Re: [PATCH v2] mm/page_io: fix PSWPIN undercount for large folios in sio_read_complete()

From: Barry Song

Date: Wed Apr 01 2026 - 16:25:10 EST


On Wed, Apr 1, 2026 at 3:10 PM David CARLIER <devnexen@xxxxxxxxx> wrote:
>
> On Tue, 31 Mar 2026 at 23:33, Barry Song <21cnbao@xxxxxxxxx> wrote:
> >
> > On Mon, Mar 30, 2026 at 3:12 PM David Carlier <devnexen@xxxxxxxxx> wrote:
> > >
> > > sio_read_complete() uses sio->pages to account global PSWPIN vm events,
> > > but sio->pages tracks the number of bvec entries (folios), not base
> > > pages. For large folios this undercounts compared to the per-memcg path
> > > which correctly uses folio_nr_pages(), and compared to the bdev read
> > > paths which also use folio_nr_pages().
> > >
> > > Use sio->len >> PAGE_SHIFT instead, which gives the correct base page
> > > count since sio->len is accumulated via folio_size(folio).
> > >
> > > Fixes: a1a0dfd56f97 ("mm: handle THP in swap_*page_fs()")
> > > Signed-off-by: David Carlier <devnexen@xxxxxxxxx>
> >
> > The patch seems theoretically correct, but I’m wondering
> > where we can swap in mTHP for filesystem-based swap?
> >
> > In both do_swap_page() and shmem_swapin_folio(), we check
> > data_race(si->flags & SWP_SYNCHRONOUS_IO) before allocating
> > large folios. Am I missing something?
>
> ▎ The patch seems theoretically correct, but I'm wondering
> ▎ where we can swap in mTHP for filesystem-based swap?
>
> ▎ In both do_swap_page() and shmem_swapin_folio(), we check
> ▎ data_race(si->flags & SWP_SYNCHRONOUS_IO) before allocating
> ▎ large folios. Am I missing something?
>
> You're right, I missed that. SWP_FS_OPS is only set by NFS and
> SMB which have no bdev, so SWP_SYNCHRONOUS_IO can never be set
> alongside it. Large folios can't currently reach this path since
> both do_swap_page() and shmem_swapin_folio() gate mTHP allocation
> on SWP_SYNCHRONOUS_IO.
>
> That said, sio_read_complete() already calls count_mthp_stat()
> and the per-memcg accounting uses folio_nr_pages(), so the code
> seems written with large folios in mind even if the path is
> currently unreachable.

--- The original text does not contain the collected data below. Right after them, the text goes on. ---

Relaxed structures from a DFT study of C2H4 adsorbed on Si-terminated NiSi2(111)

They can include metastable forms and reference structures, such as a clean host or a free molecule. Learned potentials proposed many of the starting structures, and made any amorphous part.

A slab (C2H4Ni36Si72), relaxed in rev-vdW-DF2 with the first 54 atoms held:
114
Lattice="11.5344 0 0 -5.7672 9.9891 0 0 0 27.5" pbc="T T F"
Si 0 2.22 6
Si 3.845 2.22 6
Si 7.69 2.22 6
Si -1.922 5.55 6
Si 1.922 5.55 6
Si 5.767 5.55 6
Si -3.845 8.879 6
Si 0 8.879 6
Si 3.845 8.879 6
Ni 1.922 1.11 6.785
Ni 5.767 1.11 6.785
Ni 9.612 1.11 6.785
Ni 0 4.44 6.785
Ni 3.845 4.44 6.785
Ni 7.69 4.44 6.785
Ni -1.922 7.769 6.785
Ni 1.922 7.769 6.785
Ni 5.767 7.769 6.785
Si 0 0 7.57
Si 3.845 0 7.57
Si 7.69 0 7.57
Si -1.922 3.33 7.57
Si 1.922 3.33 7.57
Si 5.767 3.33 7.57
Si -3.845 6.659 7.57
Si 0 6.659 7.57
Si 3.845 6.659 7.57
Si 1.922 1.11 9.139
Si 5.767 1.11 9.139
Si 9.612 1.11 9.139
Si 0 4.44 9.139
Si 3.845 4.44 9.139
Si 7.69 4.44 9.139
Si -1.922 7.769 9.139
Si 1.922 7.769 9.139
Si 5.767 7.769 9.139
Ni 0 0 9.924
Ni 3.845 0 9.924
Ni 7.69 0 9.924
Ni -1.922 3.33 9.924
Ni 1.922 3.33 9.924
Ni 5.767 3.33 9.924
Ni -3.845 6.659 9.924
Ni 0 6.659 9.924
Ni 3.845 6.659 9.924
Si 0 2.22 10.709
Si 3.845 2.22 10.709
Si 7.69 2.22 10.709
Si -1.922 5.55 10.709
Si 1.922 5.55 10.709
Si 5.767 5.55 10.709
Si -3.845 8.879 10.709
Si 0 8.879 10.709
Si 3.845 8.879 10.709
Si -1.893 3.313 12.282
Si 1.95 3.3 12.275
Si 5.804 3.308 12.277
Si 0.032 6.641 12.269
Si -3.809 6.664 12.27
Si 3.884 6.651 12.275
Si -5.743 9.975 12.28
Si -1.905 9.955 12.269
Si 1.952 9.972 12.282
Ni 3.873 2.165 13.037
Ni 5.827 5.553 13.039
Ni 0.034 2.202 13.066
Ni 7.722 2.201 13.065
Ni -1.889 5.546 13.052
Ni 1.953 5.531 13.053
Ni 0.023 8.85 13.054
Ni -3.832 8.874 13.105
Ni 3.877 8.858 13.066
Si 3.897 4.408 13.706
Si 5.802 1.075 13.85
Si 0.028 4.422 13.834
Si 1.953 7.752 13.84
Si 1.95 1.106 13.913
Si 9.651 1.088 13.868
Si 7.736 4.427 13.851
Si 5.787 7.75 13.908
Si -1.903 7.759 13.866
Si 3.907 2.144 15.437
Si -1.86 5.54 15.434
Si 2.016 5.493 15.429
Si 5.859 5.537 15.44
Si 0.044 8.826 15.436
Si 0.046 2.201 15.481
Si 7.74 2.192 15.452
Si -3.846 8.884 15.499
Si 3.884 8.852 15.479
Ni 4.004 4.345 15.909
Ni 0.062 4.427 16.119
Ni 1.968 7.717 16.131
Ni 5.834 1.036 16.158
Ni 1.96 1.143 16.247
Ni 9.654 1.086 16.171
Ni 7.781 4.421 16.158
Ni 5.763 7.729 16.239
Ni -1.911 7.764 16.174
Si -1.843 3.318 16.887
Si 5.828 3.291 16.856
Si -3.823 6.628 16.897
Si 0.036 6.639 16.877
Si 1.976 9.926 16.889
Si -5.733 9.972 16.947
Si -1.883 9.988 16.898
Si 2.092 3.478 16.98
Si 3.81 6.455 16.966
C 2.466 4.362 18.69
C 3.414 5.613 18.68
H 1.482 4.643 19.097
H 4.405 5.327 19.072
H 2.884 3.596 19.364
H 3.008 6.383 19.358

A slab (C2H4Ni36Si72), relaxed in rev-vdW-DF2 with the first 54 atoms held:
114
Lattice="11.5344 0 0 -5.7672 9.9891 0 0 0 27.5" pbc="T T F"
Si 0 2.22 6
Si 3.845 2.22 6
Si 7.69 2.22 6
Si -1.922 5.55 6
Si 1.922 5.55 6
Si 5.767 5.55 6
Si -3.845 8.879 6
Si 0 8.879 6
Si 3.845 8.879 6
Ni 1.922 1.11 6.785
Ni 5.767 1.11 6.785
Ni 9.612 1.11 6.785
Ni 0 4.44 6.785
Ni 3.845 4.44 6.785
Ni 7.69 4.44 6.785
Ni -1.922 7.769 6.785
Ni 1.922 7.769 6.785
Ni 5.767 7.769 6.785
Si 0 0 7.57
Si 3.845 0 7.57
Si 7.69 0 7.57
Si -1.922 3.33 7.57
Si 1.922 3.33 7.57
Si 5.767 3.33 7.57
Si -3.845 6.659 7.57
Si 0 6.659 7.57
Si 3.845 6.659 7.57
Si 1.922 1.11 9.139
Si 5.767 1.11 9.139
Si 9.612 1.11 9.139
Si 0 4.44 9.139
Si 3.845 4.44 9.139
Si 7.69 4.44 9.139
Si -1.922 7.769 9.139
Si 1.922 7.769 9.139
Si 5.767 7.769 9.139
Ni 0 0 9.924
Ni 3.845 0 9.924
Ni 7.69 0 9.924
Ni -1.922 3.33 9.924
Ni 1.922 3.33 9.924
Ni 5.767 3.33 9.924
Ni -3.845 6.659 9.924
Ni 0 6.659 9.924
Ni 3.845 6.659 9.924
Si 0 2.22 10.709
Si 3.845 2.22 10.709
Si 7.69 2.22 10.709
Si -1.922 5.55 10.709
Si 1.922 5.55 10.709
Si 5.767 5.55 10.709
Si -3.845 8.879 10.709
Si 0 8.879 10.709
Si 3.845 8.879 10.709
Si -1.888 3.31 12.272
Si 1.957 3.309 12.272
Si 5.802 3.309 12.271
Si -3.81 6.638 12.271
Si 0.035 6.639 12.272
Si 3.879 6.639 12.272
Si -5.732 9.969 12.271
Si -1.889 9.968 12.271
Si 1.957 9.97 12.271
Ni 0.037 2.197 13.064
Ni 3.882 2.197 13.063
Ni 7.727 2.199 13.066
Ni -1.885 5.528 13.065
Ni 1.959 5.527 13.065
Ni 5.804 5.528 13.063
Ni -3.808 8.856 13.066
Ni 0.036 8.858 13.062
Ni 3.883 8.858 13.062
Si 3.885 4.415 13.849
Si 1.962 7.747 13.847
Si 1.962 1.085 13.851
Si 5.807 1.086 13.851
Si 9.652 1.086 13.852
Si 0.039 4.416 13.851
Si 7.729 4.418 13.852
Si -1.882 7.746 13.853
Si 5.805 7.745 13.853
Si 0.056 2.187 15.443
Si 3.901 2.186 15.442
Si 7.745 2.187 15.447
Si -1.866 5.517 15.445
Si 1.978 5.517 15.447
Si 5.824 5.516 15.443
Si -3.79 8.844 15.445
Si 0.055 8.848 15.441
Si 3.901 8.848 15.44
Ni 1.978 7.74 16.148
Ni 1.978 1.074 16.157
Ni 5.823 1.077 16.159
Ni 9.668 1.078 16.159
Ni 0.057 4.407 16.158
Ni 3.902 4.406 16.154
Ni 7.746 4.407 16.159
Ni -1.866 7.736 16.16
Ni 5.821 7.735 16.161
Si -1.866 3.298 16.885
Si 1.98 3.294 16.881
Si 5.822 3.297 16.885
Si -3.789 6.626 16.885
Si 0.061 6.629 16.885
Si 3.895 6.627 16.883
Si -5.712 9.955 16.883
Si -1.866 9.956 16.883
Si 1.978 9.955 16.884
H 3.379 4.732 19.833
H 0.894 4.664 19.85
C 1.446 5.595 19.994
C 2.78 5.632 19.985
H 3.329 6.563 20.144
H 0.848 6.495 20.157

Using sio->pages (bvec entry count) for
> a base-page count is still semantically wrong, but I understand
> the practical impact is nil today.
>
> Happy to either drop this or keep it as a correctness cleanup,
> whatever you and Andrew prefer.
>

The patch looks correct, so I’d personally support keeping it
after cleaning up the description, as David suggested.

Best Regards
Barry